Spring, which I picked up again after two years. This is a good thing. At the company we still use ASP.Net 2.0 as our standard backend, so I’d had no chance to use it in the meantime, but since I gained complete freedom in choosing the backend technology for a newly started project, I chose it without much hesitation. Before it was Spring Boot 1, and coming over to 2 there was a somewhat confusing feeling. But as expected, since Spring fully supports everything you need for modern web development, it was a great choice. In particular, Boot was even better because you don’t have to struggle with deep configuration. I sincerely hope that more projects at our company come to use Spring Boot…

TDD

I hadn’t felt much appeal in TDD until now, but this year I fell completely for it.

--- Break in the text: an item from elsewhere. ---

block more than this shows.", "The single point of the reaction's top lies 0.30 eV below the run that made its structure, so the two are probably in different electronic states."]}}, {"sort": "scission of one of its C–H bonds", "equation": "MoCp₂H₂ → C₁₀H₁₁Mo* + H*, by C–H scission", "outcome": "DFT converged a saddle, which in the learned potential leads from the whole precursor to the products.", "doubts": ["Its way in between the inhibitors wasn't followed all the way from the gas, and may have a higher point.", "Some of these results are doubtful; see the notes after them."], "values": [{"quantity": "energy of the saddle, from the layer and the gas apart", "eV": {"r²SCAN+rVV10": 2.98, "optB88-vdW": 2.94, "rev-vdW-DF2": 3.15}, "agreement": "The slab's 3 methods with dispersion agree on the sign, and span 0.21 eV, or 7% of r²SCAN+rVV10's value."}, {"quantity": "barrier, from the bound precursor to the saddle", "eV": {"r²SCAN+rVV10": 3.42, "optB88-vdW": 3.5, "rev-vdW-DF2": 3.52}, "agreement": "The slab's 3 methods with dispersion span 0.10 eV, or 3% of r²SCAN+rVV10's value."}, {"quantity": "reaction energy with all the products on the surface, from the layer and the gas apart", "eV": {"r²SCAN+rVV10": 1.21, "optB88-vdW": 1.18, "rev-vdW-DF2": 1.34}, "agreement": "The slab's 3 methods with dispersion agree on the sign, and span 0.16 eV, or 13% of r²SCAN+rVV10's value."}], "states": [{"state": "the reaction's top", "energy_eV": 2.98, "lengths_Å": {"C157–H162": 1.98, "H162–W79": 2.0, "C157–W79": 3.78}, "height_of_its_Mo_above_the_undisturbed_layer's_highest_heavy_atom_Å": 1.8, "bonded_neighbours_Å": {"W79": "H162 2.00, 10 W at 2.66 to 3.18", "C157": "C156 1.42, C158 1.43, Mo155 2.50", "H162": "W79 2.00"}, "bader_charges_e": {"W79": 0.17, "C157": -0.14, "H162": -0.18}, "work_function_eV": 3.08, "dipole_e_Å": 1.6}, {"state": "the products on the surface", "energy_eV": 1.21, "lengths_Å": {"C157–H162": 5.76, "H162–W79": 1.84, "C157–W79": 6.47}, "height_of_its_Mo_above_the_undisturbed_layer's_highest_heavy_atom_Å": 3.6, "bonded_neighbours_Å": {"W79": "H162 1.84, 10 W at 2.60 to 3.16", "C157": "C156 1.44, C158 1.44, Mo155 2.25", "H162": "W79 1.84, W83 1.95, W80 1.98"}, "bader_charges_e": {"W79": 0.2, "C157": -0.3, "H162": -0.46}, "moments_muB": {"cell": 0.55, "W79": 0.0, "C157": 0.14, "H162": 0.0}, "work_function_eV": 3.23, "dipole_e_Å": 1.47}], "positions_Å": {"the reaction's top": "W79 7.20 8.76 12.67; Mo155 7.87 10.03 18.66; C156 6.81 8.59 17.18; C157 7.89 9.02 16.37; C158 9.06 8.74 17.14; C159 8.73 8.04 18.36; C160 7.30 7.94 18.38; H161 5.78 8.63 16.87; H162 8.02 9.28 14.42; H163 10.07 8.94 16.81; H164 9.42 7.58 19.05; H165 6.70 7.43 19.12; C166 8.09 10.30 20.90; C167 8.31 11.59 20.34; C168 7.12 12.02 19.71; C169 6.14 11.01 19.86; C170 6.74 9.94 20.61; H171 8.80 9.74 21.49; H172 9.23 12.15 20.38; H173 6.98 12.95 19.19; H174 5.12 11.05 19.52; H175 6.24 9.04 20.93; H176 9.48 10.46 18.68; H177 7.86 11.25 17.49"}, "notes_on_the_results": {"doubts": ["Its product has a MoC₁₀H₁₁ with no bond to the face or the layer. Whether that would stay wasn't calculated."]}}, {"sort": "an attack at the O that anchors the inhibitor, with a ligand going to the face's W", "equation": "[C₂H₃O₂]* + MoCp₂H₂ → H* + [C₂H₃O₂]MoH(C₅H₅)₂*", "outcome": "The reaction's top is no saddle, but a structure with its reacting bonds held where the learned potential's scan along them was highest. It lay so high that DFT searched for no saddle, and the products weren't calculated.", "doubts": ["Some of these results are doubtful; see the notes after them."], "values": [{"quantity": "energy of the constrained top, from the layer and the gas apart", "eV": {"r²SCAN+rVV10": 7.48, "optB88-vdW": 7.12, "rev-vdW-DF2": 7.57}, "agreement": "The slab's 3 methods with dispersion agree on the sign, and span 0.45 eV, or 6% of r²SCAN+rVV10's value."}, {"quantity": "barrier, from the bound precursor to the constrained top", "eV": {"r²SCAN+rVV10": 7.92, "optB88-vdW": 7.67, "rev-vdW-DF2": 7.95}, "agreement": "The slab's 3 methods with dispersion span 0.28 eV, or 4% of r²SCAN+rVV10's value."}], "states": [{"state": "the reaction's top", "energy_eV": 7.48, "lengths_Å": {"Mo155–O87": 2.13, "Mo155–H176": 2.0, "H176–W72": 2.02, "O87–W72": 2.54}, "height_of_its_Mo_above_the_undisturbed_layer's_highest_heavy_atom_Å": 0.4}], "notes_on_the_results": {"doubts": ["The springs bear a force of up to 0.9 eV/Å in the reaction's top, so it may lie some tenths of an eV from a true saddle."]}}], "rates": {"celsius": [150, 250, 350], "gas_pressure_Pa": 10, "log10_collisions_with_a_site_per_second": [4.2, 4.2, 4.1], "the_whole_molecule": {"vibrations": "estimated", "entropy_of_adsorption_J_per_mol_K_at_250_C_and_1_bar": -174, "desorption": {"log10_rate_constant_per_second": {"r²SCAN+rVV10": ["at once", "at once", "at once"], "rev-vdW-DF2": ["at once", "at once", "at once"], "optB88-vdW": [11.7, 12.7, "at once"]}}, "log10_share_of_sites_taken_if_it_did_not_react": {"r²SCAN+rVV10": [-8.9, -9.7, -10.2], "rev-vdW-DF2": [-9.7, -10.4, -10.8], "optB88-vdW": [-7.5, -8.6, -9.3], "spread": [2.2, 1.8, 1.5]}}, "reactions": [{"equation": "MoCp₂H₂ → MoH(C₅H₅)₂* + H*", "note": "A constrained structure stands in for its transition state, so its rate is rough. Its final products' energy isn't known.", "vibrations": "from the clean face and estimated", "over_its_transition_state_from_the_bound_molecule": {"log10_prefactor_per_second_at_250_C": 12.2, "log10_rate_constant_per_second": {"r²SCAN+rVV10": [-26.3, -18.9, -13.9], "rev-vdW-DF2": [-26.9, -19.4, -14.3], "optB88-vdW": [-26.6, -19.2, -14.1], "spread": [0.6, 0.5, 0.4]}}, "log10_rate_per_site_per_second_if_it_were_the_only_reaction": {"r²SCAN+rVV10": [-35.1, -28.6, -24.1], "rev-vdW-DF2": [-36.6, -29.8, -25.1], "optB88-vdW": [-34.1, -27.7, -23.4], "spread": [2.5, 2.1, 1.7]}}, {"equation": "MoCp₂H₂ → C₁₀H₁₁Mo* + H*, by C–H scission", "vibrations": "estimated", "over_its_transition_state_from_the_bound_molecule": {"log10_prefactor_per_second_at_250_C": 12.2, "arrhenius_activation_energy_eV_at_250_C": {"r²SCAN+rVV10": 3.16, "rev-vdW-DF2": 3.27, "optB88-vdW": 3.25}, "log10_rate_constant_per_second": {"r²SCAN+rVV10": [-25.4, -18.2, -13.3], "rev-vdW-DF2": [-26.7, -19.3, -14.2], "optB88-vdW": [-26.5, -19.1, -14.0], "spread": [1.3, 1.1, 0.9]}}, "log10_reverse_rate_constant_per_second": {"r²SCAN+rVV10": [-7.5, -3.5, -0.8], "rev-vdW-DF2": [-8.1, -4.0, -1.2], "optB88-vdW": [-7.5, -3.5, -0.8], "spread": [0.6, 0.5, 0.4]}, "log10_chance_that_a_colliding_molecule_reacts_before_it_leaves": {"r²SCAN+rVV10": [-38.5, -32.1, -27.7], "rev-vdW-DF2": [-40.6, -33.8, -29.1], "optB88-vdW": [-38.2, -31.8, -27.5], "spread": [2.4, 2.0, 1.6]}, "log10_rate_per_site_per_second_if_it_were_the_only_reaction": {"r²SCAN+rVV10": [-34.3, -27.9, -23.6], "rev-vdW-DF2": [-36.4, -29.6, -25.0], "optB88-vdW": [-33.9, -27.6, -23.3], "spread": [2.5, 2.0, 1.7]}}, {"equation": "[C₂H₃O₂]* + MoCp₂H₂ → H* + [C₂H₃O₂]MoH(C₅H₅)₂*, where the inhibitor's group is in square brackets", "note": "A constrained structure stands in for its transition state, so its rate is rough. Its final products' energy isn't known.", "vibrations": "estimated", "over_its_transition_state_from_the_bound_molecule": {"log10_prefactor_per_second_at_250_C": 12.2, "log10_rate_constant_per_second": {"r²SCAN+rVV10": [-79.8, -62.2, -50.2], "rev-vdW-DF2": [-80.0, -62.4, -50.4], "optB88-vdW": [-76.8, -59.8, -48.2], "spread": [3.2, 2.6, 2.2]}}, "log10_rate_per_site_per_second_if_it_were_the_only_reaction": {"r²SCAN+rVV10": [-88.6, -71.9, -60.5], "rev-vdW-DF2": [-89.7, -72.7, -61.2], "optB88-vdW": [-84.3, -68.3, -57.5], "spread": [5.4, 4.4, 3.7]}}]}}, "run_times": ["annealing of the layer with the learned potential PET-MAD and D3(BJ), 2 runs (154 to 161 atoms): 414 to 1,145 s each on 16 vCPUs (AMD EPYC).", "search for the precursor's poses on the layer with the learned potential PET-MAD and D3(BJ), 2 runs (177 to 184 atoms): 919 to 1,295 s each on 16 vCPUs (AMD EPYC).", "search for the precursor's reaction in the layer with the learned potential PET-MAD and D3(BJ), 6 runs (177 to 184 atoms): 1,754 to 3,633 s each on 16 vCPUs (AMD EPYC).", "r²SCAN+rVV10 relaxation of a molecule in the DFT code, with the learned potential PET-MAD choosing the steps, 2 runs (23 atoms): 280 to 298 s each on 8 vCPUs (AMD EPYC).", "r²SCAN+rVV10 single point of a molecule in the DFT code, with a search for lower electronic states (23 atoms): 86 s on 8 vCPUs (AMD EPYC).", "r²SCAN+rVV10 relaxation, with the learned potential PET-MAD choosing the steps, 9 runs (154 to 184 atoms): 95 to 2,345 s each on 16 vCPUs (AMD EPYC, Intel Xeon).", "anneals by molecular dynamics, and relaxations with a learned potential, and not DFT, 4 runs (177 to 184 atoms): 125 to 251 s each on one shared H100.", "r²SCAN+rVV10 single point, with a search for lower electronic states, 11 runs (154 to 184 atoms): 1,350 to 4,629 s each on 16 vCPUs (AMD EPYC, Intel Xeon).", "r²SCAN+rVV10 held relaxation, with the learned potential PET-MAD choosing the steps, 5 runs (177 to 184 atoms): 300 to 1,128 s each on 16 vCPUs (AMD EPYC, Intel Xeon).", "rev-vdW-DF2 single point, with a search for lower electronic states, 9 runs (154 to 184 atoms): 649 to 1,143 s each on 16 vCPUs (AMD EPYC, Intel Xeon).", "optB88-vdW single point, with a search for lower electronic states, 9 runs (154 to 184 atoms): 646 to 2,144 s each on 16 vCPUs (AMD EPYC, Intel Xeon).", "rev-vdW-DF2 single point of a molecule in the DFT code, with a search for lower electronic states (23 atoms): 53 s on 8 vCPUs (Intel Xeon).", "optB88-vdW single point of a molecule in the DFT code, with a search for lower electronic states (23 atoms): 25 s on 8 vCPUs (AMD EPYC).", "r²SCAN+rVV10 search for a saddle in the DFT code, with the learned potential PET-MAD choosing the steps (177 atoms): 1,121 s on 16 vCPUs (Intel Xeon).", "r²SCAN+rVV10 relaxation, with the learned potential PET-MAD choosing the steps (177 atoms): 624 s on 32 vCPUs (AMD EPYC).", "r²SCAN+rVV10 single point, with a search for lower electronic states (177 atoms): 701 s on 32 vCPUs (AMD EPYC).", "rev-vdW-DF2 single point, with a search for lower electronic states, 2 runs (177 atoms): 507 to 536 s each on 32 vCPUs (AMD EPYC).", "optB88-vdW single point, with a search for lower electronic states, 2 runs (177 atoms): 431 to 469 s each on 32 vCPUs (AMD EPYC)."]}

It’s entirely thanks to the Spring framework. When I think back to the old days when I didn’t do TDD, or did “TDD” with Excel, I can hardly fathom how I developed anything. After modifying something in the DB, when I run the tests and see error messages bursting out one after another, it’s downright exhilarating. By working through these error messages one at a time, I can develop with peace of mind. Now it’s hard to do backend development without unit tests. But unlike on the backend, introducing TDD on the front end yielded meager results. I still couldn’t shake the feeling that I was writing tests for the sake of tests. It’s probably because my understanding of TDD is lacking. I’ll have to learn more in 2020.

Artificial Intelligence

This was the field I poured the most effort and time into in 2019, but unfortunately it was also the field with the most meager results. I held regular study sessions once or twice a week and read and studied many books, but there are no proper results to show. Throughout my studies, the self-reproach of having a weak mathematical foundation tormented me. To think that I’m studying at thirty-three the differentiation that others have already mastered in high school—is this the limit of a humanities-background, non-major developer? In any case, this kind of self-reproach seems likely to continue into 2020 as well.

Algorithms

For the past several years, there hasn’t been a single new year when I didn’t set algorithms as a goal. But this year too, the results seem meager. All I managed was reading a few algorithm books and steadily solving algorithm problems every day for roughly two or three months. What am I to do about this lazy mind of mine?